● **TASK TO CARRY OUT**:
Using the Marshall Star excerpt, state which International Space Station expedition Anne McClain will discuss during her visit on Nov. 8.

● **DOCUMENT EXCERPT**:
───
In This Week’s Star
- NASA Astronaut Anne McClain to Visit Marshall, Honor American Service Veterans Nov. 8
- Third RS-25 Engine Added to NASA Moon Rocket at Michoud
- I Am Building SLS: Deanna Whitehead
- Chandra Spots a Mega-Cluster of Galaxies in the Making
- NASA Engineer Sara Rengifo Fulfills Childhood Dream of Working for Space Program
- Retired NASA Veteran Pedro ‘Pete’ Rodriguez Talks Mars, Diversity at Marshall
- National Disability Awareness Month Closes with Singing, Laughter at Marshall Event
- To the Moon and Beyond: NASA Challenge Winners Hitch a Ride on Artemis I
- Engines for Artemis I Highlighted on ‘This Week @ NASA’
- This Week in NASA History: First Launch of Saturn V – Nov. 9, 1967
NASA Astronaut Anne McClain to Visit Marshall, Honor American Service Veterans Nov. 8
NASA astronaut Anne McClain will visit NASA’s Marshall Space Flight Center on Nov. 8 to meet with team members, discuss her stay on the International Space Station during Expedition 58-59 and help Marshall honor American service veterans and heroes wounded in combat.
───
● **DATASET EXCERPT**:
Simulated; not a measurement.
{"formula": "AgNbO3", "space_group": "Pbcm", "property": "relaxed structure and ground state", "method": {"name": "PBE", "program": "dft", "in_general": "The crystal is relaxed with density functional theory in a plane-wave PAW code, using PBE, a GGA functional, with spin. DFT starts from a learned potential's guess (PET-MAD or PET-OMat) where that lies near the starting structure, and from the starting structure too where the guess goes far. A few collinear magnetic orders are tried wherever a moment survives, and the relaxation keeps the starting symmetry unless such an order lowers it. All this is at 0 K, for perfectly ordered crystals, without zero-point energy, spin–orbit coupling, a Hubbard U or long-range dispersion forces."}, "structure": {"cell": {"a": 5.646, "b": 5.713, "c": 15.653}, "sites": [["Ag", "4c", 0.2397, 0.25, 0], ["Ag", "4d", 0.2351, 0.217, 0.25], ["Nb", "8e", 0.2577, 0.7136, 0.125], ["O", "4c", 0.8071, 0.25, 0], ["O", "4d", 0.3011, 0.7723, 0.25], ["O", "8e", 0.0449, 0.0352, 0.6393], ["O", "8e", 0.4615, 0.0418, 0.1106]], "relaxed_in": "PBE", "starting_structure": "a measured one from the Crystallography Open Database", "before_relaxation": {"space_group": "Pbcm", "cell": {"a": 5.546, "b": 5.603, "c": 15.636}, "sites": [["Ag", "4c", 0.2445, 0.25, 0], ["Ag", "4d", 0.2423, 0.2274, 0.25], ["Nb", "8e", 0.2548, 0.7234, 0.125], ["O", "4c", 0.8043, 0.25, 0], ["O", "4d", 0.3022, 0.7664, 0.25], ["O", "8e", 0.0334, 0.0273, 0.6387], ["O", "8e", 0.4662, 0.0364, 0.1113]]}}, "values": {"volume_Å3_per_atom": 12.62, "density_g_per_cm3": 6.55, "formation_energy_eV_per_atom": -1.841, "band_gap_eV": 1.92, "least_direct_gap_eV": 1.96, "magnetic_order": "none"}, "measured": ["Measured at 292 K: a = 5.546 Å, b = 5.603 Å and c = 15.636 Å (Fábry et al., Acta Crystallographica C, 2000; COD 1100916). The relaxed volume is 3.9% larger. In the measured cell, the relaxed fractional coordinates put every atom within 0.08 Å of its measured place."], "notes_on_the_results": {"notes": ["Relaxed AgNbO₃: space group Pbcm, 40 atoms in the primitive cell, 12.62 Å³ per atom, 6.55 g/cm³", "Neighbours: Ag1 has 9 O at 2.44 to 2.94 Å [3 more O at 3.16 to 3.20 Å]. Ag2 has 8 O at 2.48 to 2.75 Å [1 more O at 3.04 Å]. Nb has 6 O at 1.87 to 2.24 Å [NbO₆ octahedron, uneven bonds, angles 82 to 99°]. O1 has 2 Nb at 2.00 Å (159° apart) and 3 Ag (1 at 2.44 and 2 at 2.87 Å). O2 has 2 Nb at 2.00 Å (156° apart) and 2 Ag at 2.57 and 2.64 Å. O3 and O4 have 2 Nb (1 at 1.87 to 1.88 and 1 at 2.21 to 2.24 Å) and 3 Ag at 2.45 to 2.94 Å. The shortest Ag–Nb distance is 3.29 Å, Ag–Ag 3.90 Å and Nb–Nb 3.91 Å.", "Formation energy: −1.841 eV per atom, from fcc Ag (space group Fm-3m), bcc Nb (space group Im-3m) and O₂ molecules.", "Magnetism: no moments survive from a start with parallel spins.", "Band gap (PBE): 1.92 eV, indirect, from a point near k = (0.4, 0.13, 0) to a point near k = (0.48, 0.47, 0). The least direct gap is 1.96 eV, at a point near k = (0.5, 0.46, 0). Here k is in the reciprocal axes of the conventional cell."]}, "run_times": {"this_calculation": ["The learned potential PET-MAD, first guess at the structure, which DFT may not use (40 atoms): 9 s on 4 vCPUs (AMD EPYC).", "PBE single point (40 atoms, 18 k-points, spin-polarised): 20 s on 4 vCPUs (AMD EPYC).", "PBE single point (40 atoms, 80 k-points): 9 s on 16 vCPUs (AMD EPYC).", "PBE relaxation (40 atoms, 18 k-points, 8 steps): 11 s on 16 vCPUs (AMD EPYC).", "PBE single point with band energies, 4 runs (40 atoms, 18 k-points): from 12 s (bands at 49 k-points) to 20 s (bands at 20 k-points) on 16 vCPUs, summing to 57 s.", "PBE single point with band energies, 2 runs (40 atoms, 18 k-points): 23 s (bands at 7 k-points) and 25 s (bands at 10 k-points) on 4 vCPUs (AMD EPYC).", "Together these used 26 vCPU-minutes."]}}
───
● **COMPLETED TASK**:
Expedition 58-59